Very likely OP is a student, or entry-level programmer, and is avoiding them because they were told to, and just haven’t done enough refactoring & debugging or worked on large enough code bases to ‘get’ it yet.
Unironically: For in-house scripts and toolboxes where I want to set stuff like input directory, output directory etc. for the whole toolbox, and then just run the scripts. There are other easy solutions of course, but this makes it really quick and easy to just run the scripts when I need to.
Depends on what you’re doing. Functional programming has its own downsides, especially once you want to write interactive programs, which often depend on global states. Then you either have to rely on atoms, which defeat the purpose of the functional programming, or pass around the program state, which is janly and can be slow.
I personally go multi paradigm. Simpler stuffs are almost functional (did not opt for consting everything due to performance issues), GUI stuff is OOP, etc.
Well, if you’re writing something the user will be looking at and clicking on, you will probably want to have some sort of state management that is global.
Or if you’re writing something that seems really simple and it’s own thing at first but then SURPRISE it is part of the system and a bunch of other programmers have incorporated it into their stuff and the business analyst is inquiring if you could make it configurable and also add a bunch of functionality.
I also had to work with a system where configurations for user space were done as libraries setting global constants.

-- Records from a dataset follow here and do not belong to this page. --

SrCaMg5Ag [No. 6] by PET-OMat-S (machine-learned potential) (remark: doubtful: the cell and its end members may not have kept one structure) -> energy of mixing from SrCaAg6 and SrCaMg6 in the Pmm2 structure -34.33 meV/atom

compound & symmetry & theory & remark & bulk elastic modulus [GPa] & experiment \\
\hline
CdGaAlSe3Te & P1 & hybrid DFT (HSE06) & doubtful: the result may have an error that comes from the set-up or the analysis & 45 & - \\
BaBi & P$\bar{6}$m2, no. 187 & DFT (PBEsol) & - & 28 & - \\
CaRh$_{3}$Ga$_{2}$ & P6/mmm, no. 191 & hybrid DFT (HSE06) & - & 137 & - \\
MgMn$_{2}$SeTe$_{2}$ & Immm, no. 71 & SevenNet-0 (machine-learned potential) & not the ground state & 44 & - \\
Ba2SrCaS4 & P2/m & DFT (r2SCAN) & - & 50 & - \\
C$_{6}$Cl$_{6}$ (hexachlorobenzene) & P2$_{1}$/c, no. 14 & rVV10 & - & 15 & bulk modulus 8.4 GPa (experimental value quoted from Vaidya and Kennedy 1971) \\
Ca$_{4}$SbAsBr$_{2}$ & I$\bar{4}$m2, no. 119 & PET-OMat-S (machine-learned potential) & - & 26 & - \\
Pd$_{5}$Cu & P4/mmm, no. 123 & DFT (PBEsol) & - & 199 & - \\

And then we changed it so everything had to be hastily redone so that suddenly every client didn’t have the same config.
Is it really tempting for people? They’ve given me too many headaches when I’ve had to reformat or add functionality to files.
Unless it’s a simple single use script that fit on the computer screen, I don’t feel like global variables would ever be tempting, unless it’s for constants.
Most people suck at software engineering.
Plus, there’s always the temptation to do it the shitty way and “fix it later” (which never happens).
You pay your technical debt. One way or another.
It’s way worse than any gangster.
Not if you leave the project soon enough. It’s like tech debt chicken.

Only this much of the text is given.